# §8.4: $p$-biased analysis

Perhaps the most common generalized domain in analysis of boolean functions is the case of the hypercube with “biased” bits.

In this setting we think of a random input in $\{-1,1\}^n$ as having each bit independently equal to $-1$ ($\mathsf{True}$) with probability $p \in (0,1)$ and equal to $1$ ($\mathsf{False}$) with probability $q = 1-p$. (We could also consider different parameters $p_i$ for each coordinate; see the exercises.) In the notation of the chapter this means $L^2(\Omega^n, \pi_p^{\otimes n})$, where $\Omega = \{-1,1\}$ and $\pi_p$ is the distribution on $\Omega$ defined by $\pi_p(-1) = p$, $\pi_p(1) = q$. This context is often referred to as $p$-biased Fourier analysis, though it would be more consistent with our terminology if it were called “$\mu$-biased”, where $\mu = \mathop{\bf E}_{{\boldsymbol{x}}_i \sim \pi_p}[{\boldsymbol{x}}_i] = q-p = 1-2p.$ One of the more interesting features of the setting is that we can fix a combinatorial boolean function $f : \{-1,1\}^n \to \{-1,1\}$ and then consider its properties for various $p$ between $0$ and $1$; we will discuss this further later in this section.

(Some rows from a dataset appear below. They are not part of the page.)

Calculated properties

According to PBE+D3, the (112̄0) rhombohedral GaBAsSb surface (R3m, no. 160) (thickness t = 3.8 Å) has an ionization potential of 5.07 eV.
According to LDA, Ge substituting for P in a sheet of P (1 in 32) has an ionization potential of 5.82 eV.
At the PBEsol level, the (112̄0) rhombohedral Ga₂Al₃As₄Sb surface (R3m, no. 160) (thickness t = 6.1 Å) shows an ionization potential of 5.12 eV.
According to HSE06@PBE, a two-dimensional (2D) nanosheet of rhombohedral Ga₂TeSe (R3m, no. 160) (3 monolayers) (remark: doubtful) has an ionization potential of 4.74 eV.
At the WC level, the (112̄0) rhombohedral Pb₃Sn₂S₄Se surface (R3m, no. 160) (thickness t = 6.4 Å) shows an ionization potential of 4.36 eV.
According to HSE06@PBE, the (100) tetragonal Pb₂SSe surface (P4/nmm, no. 129) (thickness t = 6.4 Å) has an ionization potential of 4.76 eV.
According to LDA, the (010) orthorhombic InGaAlAs₃ surface (Imm2, no. 44) (thickness t = 6.2 Å) has an ionization potential of 5.08 eV.
At the LDA level, the (100) surface of rutile GeO2 (P42/mnm) (4.5 Å film) shows an ionization potential of 8.68 eV.
At the r2SCAN+rVV10 level, the (100) tetragonal Ga₂S₂Te surface (I4₁md, no. 109) (thickness t = 7.2 Å) shows an ionization potential of 5.62 eV.
At the r2SCAN+D3(BJ) level, a two-dimensional (2D) nanosheet of tetragonal zinc iodide (ZnI₂) (P4₂/nmc, no. 137) (2 monolayers) shows an ionization potential of 6.26 eV.
According to PBEsol+D3, the (110) face of aluminum antimonide (AlSb) (thickness t = 13.2 Å) has an ionization potential of 4.88 eV. Measurements on it find an ionisation energy of 5.22 eV (single crystal, (110) face, 2e+17 carriers per cm³, 300 K, p-type, photoemission threshold).
At the r2SCAN level, the (110) surface of CsTlClI (P4mm) (10.2 Å film) shows an ionization potential of 5.05 eV.
According to PBEsol, the (001) face of reidite (zirconium silicate) (I4₁/a, no. 88) (thickness t = 7.8 Å) has an ionization potential of 7.43 eV.
According to HSE06@PBE, the (0001) face of trigonal tin dioxide (SnO₂) (P3₂21, no. 154) (thickness t = 14.6 Å) has an ionization potential of 8.72 eV. When SnO2 (rutile, P42/mnm) is measured, the ionisation energy is 8.5 eV.
According to r2SCAN, the (110) tetragonal Sc₄AlN₅ surface (I4/mmm, no. 139) (thickness t = 6.6 Å) has an ionization potential of 3.67 eV.
According to LDA, a (110)-oriented film of zinc selenide (ZnSe) (roughly 8 Å in thickness, outermost Se sites occupied by Te) has an ionization potential of 5.22 eV.
According to BLYP, the (11-20) surface of In2Ga2AlSb5 (R3m) (6.8 Å film) has an ionization potential of 4.28 eV.
At the PBEsol+U level, the (101̄1) face of hexagonal titanium dioxide (TiO₂) (P6₂22, no. 180) (thickness t = 3.9 Å) shows an ionization potential of 7.29 eV. Experiment gives TiO2 (phase not stated) an ionisation energy of 7.3 eV.
At the LDA level, a two-dimensional (2D) nanosheet of monoclinic TlAlBr₄ (C2/m, no. 12) (layer count 1) shows an ionization potential of 6.54 eV.
At the r2SCAN+rVV10 level, the (110) cubic Cu₄OSe surface (P4̄3m, no. 215) (thickness t = 9.9 Å) shows an ionization potential of 5.15 eV.
According to PBE, the (111) surface of YB6 (Pm-3m) (4.7 Å film) has an ionization potential of 4.50 eV.
At the PBEsol+D3(BJ) level, a two-dimensional (2D) nanosheet of rhombohedral InGaSSe (R3m, no. 160) (3 monolayers) (remark: doubtful) shows an ionization potential of 5.41 eV.
According to rev-vdW-DF2, a two-dimensional (2D) nanosheet of monoclinic MnP₂GeSe₆ (C2, no. 5) (2 monolayers) has an ionization potential of 5.16 eV.
At the optB88-vdW level, a (0001) film of Al2O3 (about 9 Å thick, with Ga for the outermost Al) shows an ionization potential of 6.70 eV.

Q: What does r²SCAN give for an O atom (bonded to 2 In, 1 Ga and 1 Zn; 2.78 Å from the defect) at interstitial H (charge -1; as a hydroxyl; nearest metals Ga at 2.4 Å, Zn at 2.7 Å, In at 2.7 Å, Ga at 2.9 Å and Ga at 3.0 Å) in amorphous-phase InGaZnO4 (remark: not checked against measurements; a learned potential made the glass; metals trap two of the electrons, and in HSE06 such forms are almost never as stable as charge +1; includes a lasting rearrangement of the glass; without the cell's charged background, about 0.2 eV higher per unit of positive charge; with the core hole its sign may differ)?
A: The O 1s binding energy shift without final-state effects, relative to the O average in the defect-free film is 0.90 eV and the O 1s binding energy shift in the initial-state approximation, relative to the same atom without the defect is 0.21 eV.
| Compound | Symmetry | Functional | Bulk modulus K [GPa] |
|---|---|---|---|
| Heusler Co2MnSi | Fm-3m | DFT (r2SCAN) | 237 |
According to r²SCAN+U, Ba3Fe2TiO9 (P63mc) has an incompressibility of 133 GPa.
At the DFT (r2SCAN) level, orthorhombic SrPdAg (Cmcm, orthorhombic) shows an EFG Vzz (Sr) of -5.57 ×10²¹ V/m², an EFG asymmetry parameter η at the Sr site of 0.23, a magnitude of e²qQ/h at the Sr site of 41.1 MHz, a Sr NQR frequency ν_NQR (highest line) of 6.81 MHz, an EFG Vzz (Pd) of 8.30 ×10²¹ V/m² and an EFG asymmetry parameter η at the Pd site of 0.81.
According to DFT (r2SCAN), orthorhombic Mg₂NiAu₈ (Immm, orthorhombic) has an unscreened Drude plasma energy of 4.91 eV, an unscreened plasma energy (minimum over polarisation directions) of 4.54 eV, a −ε′/ε″ (633 nm) of 0.87, a solar absorptivity of the opaque material of 29 %, a visible light transmittance of a 10 nm film of 26 % and a width of the hyperbolic region of 0.00 eV.
According to hybrid DFT (HSE06), C5H6O4S3 (C2/c) has a calculated bandgap energy of 3.2 eV.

compound, space group, case, functional, remark, result
super-tetragonal BiFeO3, -, "under uniaxial strain of +3% in the [100] direction, other dimensions fixed", r2SCAN+rVV10, doubtful, hole mass (harmonic mean over directions) 2.964 m_e
Sc4Hf2TlIn, "P4/mmm, no. 123", -, DFT-LDA, -, calculated band gap 0.00 eV
V6NiBi2, "P-62m, no. 189", same cell size and shape as Ti6NiBi2, DFT (PBEsol), -, transverse speed of sound in a polycrystal 1.625 km/s; elastic Debye temperature 207.6 K
C7H7NO3Se, "P-1, no. 2", -, r2SCAN+rVV10, -, electron effective mass 2.72 electron masses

First-principles data

compound	space group	functional	ionisation energy by the slab's functional [eV]	electron affinity by the slab's functional [eV]
Cd₂OCl₂(0001)	P3̄m1	r²SCAN+rVV10	7.91	6.14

We will also sometimes use the abbreviated notation $\mathop{\bf Pr}_{\pi_p}[\cdot]$ in place of $\mathop{\bf Pr}_{{\boldsymbol{x}} \sim \pi_p^{\otimes n}}[\cdot]$, and similarly $\mathop{\bf E}_{\pi_p}[\cdot]$. The $p$-biased hypercube is one of the generalized domains where it can pay to look at an explicit Fourier basis. In fact, since we have $|\Omega| = 2$ there is a unique Fourier basis $\{\phi_0, \phi_1\}$ (up to negating $\phi_1$). For notational simplicity we’ll write $\phi$ instead of $\phi_1$ and use “set notation” rather than multi-index notation:

Definition 39 In the context of $p$-biased Fourier analysis we define the basis function $\phi : \{-1,1\} \to {\mathbb R}$ by $\phi(x_i) = \frac{x_i - \mu}{\sigma},$ where $\mu = \mathop{\bf E}_{{\boldsymbol{x}}_i \sim \pi_p}[{\boldsymbol{x}}_i] = q-p = 1- 2p, \quad \sigma = \mathop{\bf stddev}_{{\boldsymbol{x}}_i \sim \pi_p}[{\boldsymbol{x}}_i] = \sqrt{4pq} = 2\sqrt{p}\sqrt{1-p}.$ Note that $\sigma^2 = 1 – \mu^2$. We also have the formula $\phi(1) = \sqrt{p/q}$, $\phi(-1) = -\sqrt{q/p}$.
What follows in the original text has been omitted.